Before you buy a single stock you should consider the question: Am I an investor or am I a trader?

An investor is someone who is looking to buy stocks for investing, that is, to sock away money and let it grow over a long period of time, like a savings account.

A trader is someone who is looking to jump from one stock to another, looking for that great deal that's going to make some fast money. In fact a day trader is someone who might buy a handful of shares one hour and possibly sell them the next, sometimes it goes that fast.

If you're going to be a trader and your new at this, here's a guarantee: You're going to lose a lot of money, fast. You might want to consider the Lottery instead, you're chances are about the same.

Day traders are usually players who have been in the game a long time, maybe even someone whos actually worked as a stock broker or money manager.

In fact broker houses have certain requirements to even be a daytrader: The house we use, TDAmeritrade, requires a $25,000 account and registering with them as a day trader, else youre only allowed 3 day trades in a 90 day period!

If youre new at this, day trading is not for you, at least right now.

But after saying that, since you are new at this, you might indeed buy a stock, sit on it a few days and change your mind. You're in the learning curve and right now, that's ok. In fact, that's one reason why some brokers give you 30 or 60 days before they start charging their per transaction fees.

Some of this depends on how much time you have to actually sit in front of the keyboard and buy stocks. If you have a full time job and you're not able to keep a close eye on your stock activity, you might want to consider going straight to the big "Blue Chip" stocks, those stocks that are a little more stable.

Another consideration is dividends. Some stocks pay their investors back money for their investments, in addition to the actual profits or gains from stock growth in the market. It sounds like a good idea, and it is actually, but some stocks don't pay dividends and that's fine, too.

I know a few folks who have been doing this a long, long time and now they live on their dividends as their regualr "income." Sweet.

Let's consider buying your first stocks.

If you google "blue chip stocks," you'll probably come up with a list that might be a good start for a beginning investor.

Stocks like Dupont (DD), 3M (MMM), Honeywell (HON), IBM (IBM), Microsoft (MSFT), even McDonalds (MCD) are just examples of stocks that aren't going to disappear overnight. The list is long and your choice is your own. But its a good place to start.

In choosing a stock, we're primarily interested in a few things: Growth and profitability.

Get to know your broker's research tools. TDAmeritrade has an excellent research and resource web site but it's certainly not the only one. Yahoo Finance is also a good resource. And here's a good rule: Check out the charts!
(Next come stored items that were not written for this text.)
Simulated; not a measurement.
{"formula": "LaCoPdSi2", "space_group": "I-4m2", "property": "altermagnetism and spin splitting", "method": {"name": "r²SCAN", "program": "dft", "known_error": "Its classing of a given order agreed with a second analysis for all 137 antiferromagnets in our tests, so it is as sure as the calculated order and structure."}, "notes": ["The remaining notes are on the crystal's structure and ground state.", "r²SCAN puts the magnetic metals Cr, Fe and Co too low in energy beside many of their compounds, so one that has been made can seem unstable, most of all where that element is among its competing phases.", "r²SCAN can give a metal moments that are too large, or that the real one lacks, and can choose the wrong order."], "caution": "The crystal's structure or ground state is in some doubt; see the notes after the results.", "structure": {"cell": {"a": 4.182, "c": 9.97}, "sites": [["La", "2a", 0, 0, 0], ["Co", "2c", 0, 0.5, 0.25], ["Pd", "2d", 0, 0.5, 0.75], ["Si", "4e", 0, 0, 0.3726]], "relaxed_in": "r²SCAN", "starting_structure": "a calculated one from the Open Quantum Materials Database"}, "values": {"is_altermagnet": false, "largest_spin_moment_within_a_sphere_μB": 1.53}, "ground_state": {"method": "r²SCAN", "program": "dft", "energy_above_hull_meV_per_atom": 15, "magnetic_order": "antiferromagnetic", "kind_of_order_is_decided_in_this_method": false}, "notes_on_the_results": {"notes": ["In the calculated order, spins are opposed in all of the Co–Co pairs at 4.18 Å and in half at 5.80 Å. The real crystal's pattern can be another.", "It isn't an altermagnet, since a translation takes one spin's atoms to the other's, which makes the two spins' bands the same at every k-point. None of the orders that were searched is one.", "The remaining notes are on the crystal's structure and ground state.", "The magnetic order is undecided, since the lowest states are too close to rank with confidence."]}}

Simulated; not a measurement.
{"formula": "ZnInAlTe4", "space_group": "I-4", "property": "band gap under pressure", "method": {"name": "r²SCAN+rVV10, from cells of slightly less and more volume with the shape and atoms relaxed, at 0 K", "program": "dft", "known_error": "In our tests of r²SCAN on nine mostly stiff crystals without moments, the gap's dE/d ln V was on average 1.0 eV from the measured one and its dE/dP 7 meV per GPa, though a soft crystal's error per GPa can be many times that."}, "notes": ["The slopes leave out spin–orbit coupling, which can change them.", "The remaining notes are on the crystal's structure and ground state.", "The gap in r²SCAN+rVV10 is typically 20 to 30% too narrow, by our tests.", "With spin–orbit coupling a gap in r²SCAN+rVV10 is usually too narrow, so it needn't be nearer the real one than the gap without."], "structure": {"cell": {"a": 6.145, "c": 11.891}, "sites": [["Zn", "2a", 0, 0, 0], ["In", "2b", 0, 0, 0.5], ["Al", "2c", 0, 0.5, 0.25], ["Te", "8g", 0.2279, 0.2502, 0.8618]], "relaxed_in": "r²SCAN+rVV10", "starting_structure": "a calculated one, made by putting other elements into a structure from the Materials Project or the Crystallography Open Database and relaxing it with the learned potential PET-OMat"}, "values": {"gap_slope_with_pressure_meV_per_GPa": -83.5, "gap_slope_with_log_volume_eV": 2.83, "least_direct_gap_slope_with_log_volume_eV": -1.61, "hydrostatic_bulk_modulus_GPa": 33.9}, "ground_state": {"method": "r²SCAN+rVV10", "program": "dft", "energy_above_hull_meV_per_atom": 0, "band_gap_eV": 1.46, "band_gap_with_spin_orbit_eV": 1.2, "magnetic_order": "none"}, "notes_on_the_results": {"notes": ["With 2% less and more volume (steps of 0.02 in ln V), and the shape and atoms relaxed, the pressure changes by +0.71 and −0.64 GPa, which is a bulk modulus of 33.9 GPa. Each 1% of volume changes a by 0.36% and c by 0.29%.", "The r²SCAN+rVV10 gap changes by −58 meV when squeezed and by +55 meV when stretched, so dE/d ln V is 2.83 eV and dE/dP is −83.5 meV per GPa.", "The least direct gap changes by +30 meV when squeezed and by −34 meV when stretched, so its dE/d ln V is −1.61 eV and its dE/dP is 47.5 meV per GPa."]}, "run_times": {"this_property": ["r²SCAN+rVV10 relaxation in a fixed cell, 7 runs (7 atoms, 200 k-points): from 7 s (2 steps) to 19 s (4 steps) on 16 vCPUs (AMD EPYC), summing to 90 s.", "r²SCAN+rVV10 single point with band energies, 3 runs (7 atoms): from 17 s (36 k-points, bands at 37 k-points) to 19 s (4×4×4 k-mesh, bands at 44 k-points) on 4 vCPUs (AMD EPYC), summing to 54 s.", "Together these used 28 vCPU-minutes."]}}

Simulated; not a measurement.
{"formula": "MnPd3", "space_group": "Fm-3m", "property": "Bader charges", "method": {"name": "r²SCAN, with Bader's analysis of the density", "program": "our DFT code", "known_error": "In our tests on over 100 crystals, our DFT code's and VASP's mean charges of an element differed by 0.01 e in the median, and by about 0.3 e at most, in perchlorates, where our DFT code's match a calculation with all the electrons."}, "notes": ["Sites are numbered by element in the order of the structure's list, and are given only where an element's atoms differ by 0.05 e or more.", "A Bader charge is not an oxidation state: in a salt it's usually smaller, and in an alloy it also counts how the atoms share the space.", "Our own script averages the atoms' charges, and gives any maximum of the density on a bond between two like atoms of a non-metal or metalloid to those atoms.", "Electrons between the atoms, as in an electride, count as an atom's unless the density has a maximum there.", "The remaining notes are on the crystal's structure and ground state.", "r²SCAN can give a metal moments that are too large, or that the real one lacks, and can choose the wrong order."], "values": {"mean_charges_e": {"Mn": 0.95, "Pd": -0.32}, "charges_of_unlike_sites_e": {"Pd1": -0.19, "Pd2": -0.38}, "mean_basin_volumes_Å3": {"Mn": 11.1, "Pd": 16.4}}, "structure": {"cell": {"a": 6.225}, "sites": [["Mn", "4a", 0, 0, 0], ["Pd", "4b", 0.5, 0.5, 0.5], ["Pd", "8c", 0.25, 0.25, 0.25]], "relaxed_in": "r²SCAN", "starting_structure": "a calculated one from the Alexandria database"}, "ground_state": {"method": "r²SCAN", "program": "our DFT code", "energy_above_hull_meV_per_atom": 70, "magnetic_order": "antiferromagnetic"}, "notes_on_the_results": {"notes": ["The remaining notes are on the crystal's structure and ground state.", "The crystal lies 70 meV per atom above another structure of this formula, a measured one (COD 1523902) in space group I4/mmm."]}, "run_times": {"this_property": ["Our DFT code, r²SCAN single point with Bader charges (8 atoms, 864 k-points, spin-polarised): 13 s on 16 vCPUs (AMD EPYC)."]}}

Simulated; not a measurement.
{"formula": "MgAl2Si2", "space_group": "P-3m1", "property": "surface energy and work function", "of": {"face": "(1 0 -1 0)", "terminations": ["Mg, with AlSi at 1.17 Å beneath it as cut", "AlSi, with AlSi at 1.17 Å beneath it as cut"]}, "method": {"name": "r²SCAN on a slab", "program": "dft", "known_error": "In our r²SCAN tests, work functions were 0.2 eV too low on average and up to 0.7 (37 faces of 16 crystals), and five elements' mean surface energies within 21% of measurement; compounds' are untested."}, "notes": ["The surface stress is rough: in our test on one face of a metal, it went from 0.8 to 1.9 N/m with the mesh and the thickness.", "The cut breaks 11.1 Mg–Si (2.86 Å), 7.4 Al–Si (2.48 Å) and 3.7 Al–Al (2.95 Å) bonds per nm², besides 11.1 Mg–Al (3.39 Å) contacts, for the two new faces together.", "The slab's two sides differ, so its energy and stress are their means, and any pair of numbers is in the order of the terminations.", "The slab is bare and stoichiometric. A learned potential (PET-OMat) chose its cut and starting positions, from which r²SCAN relaxed it, with its middle held. A reconstruction may have been missed, and no other thickness was tried."], "values": {"mean_surface_energy_J_per_m2": 1.08, "work_function_eV": [3.63, 5.08], "mean_tensile_surface_stress_averaged_over_directions_N_per_m": 0.8, "outer_atoms_move_out_from_slab_middle_A": [{"Mg": -0.44}, {"Al": -0.28, "Si": 0.13}]}, "structure": {"cell": {"a": 4.065, "c": 6.668}, "sites": [["Mg", "1a", 0, 0, 0], ["Al", "2d", "1/3", "2/3", 0.3661], ["Si", "2d", "1/3", "2/3", 0.7543]], "relaxed_in": "r²SCAN", "starting_structure": "a calculated one from the Materials Project", "slab": {"atoms": 20, "thickness_A": 14.1, "surface_cell": {"a": 4.06, "b": 6.67, "gamma": 90.0}}}, "ground_state": {"method": "r²SCAN", "program": "dft", "energy_above_hull_meV_per_atom": 38, "magnetic_order": "none"}, "notes_on_the_results": {"notes": ["Another cut of this face gives 0.96 J/m²."]}, "run_times": {"this_property": ["The learned potential PET-OMat, first guess at the structure, which DFT may not use (5 atoms): 8 s on 4 vCPUs (AMD EPYC).", "The learned potential PET-OMat, screening and relaxations of candidate slabs, 3 runs (at most 112 atoms): from 45 s (1 face) to 6.8 min (12 faces) on 16 vCPUs, summing to 8.4 min.", "r²SCAN relaxation in a fixed cell, 4 runs (cell with vacuum): from 18 s (20 atoms, 54 k-points, 6 steps) to 32 s (40 atoms, 30 k-points, 5 steps) on 16 vCPUs (AMD EPYC), summing to 92 s.", "r²SCAN single point, 6 runs: from 18 s (20 atoms, 112 k-points, cell with vacuum) to 27 s (40 atoms, 63 k-points, cell with vacuum) on 16 vCPUs, summing to 2.4 min.", "r²SCAN single point, 2 runs (5 atoms): 37 s (2,058 k-points) and 47 s (2,394 k-points) on 4 vCPUs (AMD EPYC).", "Together these used 3.4 vCPU-hours.", "These runs were for 4 cuts of its faces together."]}}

Reading charts (and this takes time) is probably the most important factor in considering a company's growth potential. There are charts for the last day, the last week, the last month, the last 3 and last 6 months, the YTD (Year to Date), the last years, the last 3 years, the last 5 years, the last 10 and even the last 20 years growth. Whew!

Study and get to know these charts well. If you can read a company's chart accurately, you will get a good sense of where that company's going.

There are other factors as well to become acquainted with in choosing the right stock. How many stocks does the company have for sell? A billion shares at $25 a share is probably not equal to a company that has a million shares (or less) at the same value!

A company's "Valuation" is something you should read and learn as much as possible. Do your homework! Learning about a company's P/E ratio and other factors all help veteran stock buyers make a better decision...usually.

Not all the time, but usually.

For now, a general good rule to follow as we assume you're still a beginner, is to choose a stock whos chart suggests their on the "upswing" and have been around awhile, especially the bigger Blue Chip Stocks.

Finally, a word about diversity. Buying all restauraunt stocks or all utility stocks or all high tech stocks is not advisable. If one group of stocks all go down together (and they often do), you want stocks in another group to stabilize your losses.

Pick a food/restaurant stock (for example MCD, YUM, SBUX, etc), then a utility (SO, BIP, ETR, etc) then a generally diverse company (DD, HON, MMM), then a high tech or science (MSFT, GOOG, AAPL, ILMN, etc), and so on and so forth, with the idea of becoming more well rounded, more diverse in your choices.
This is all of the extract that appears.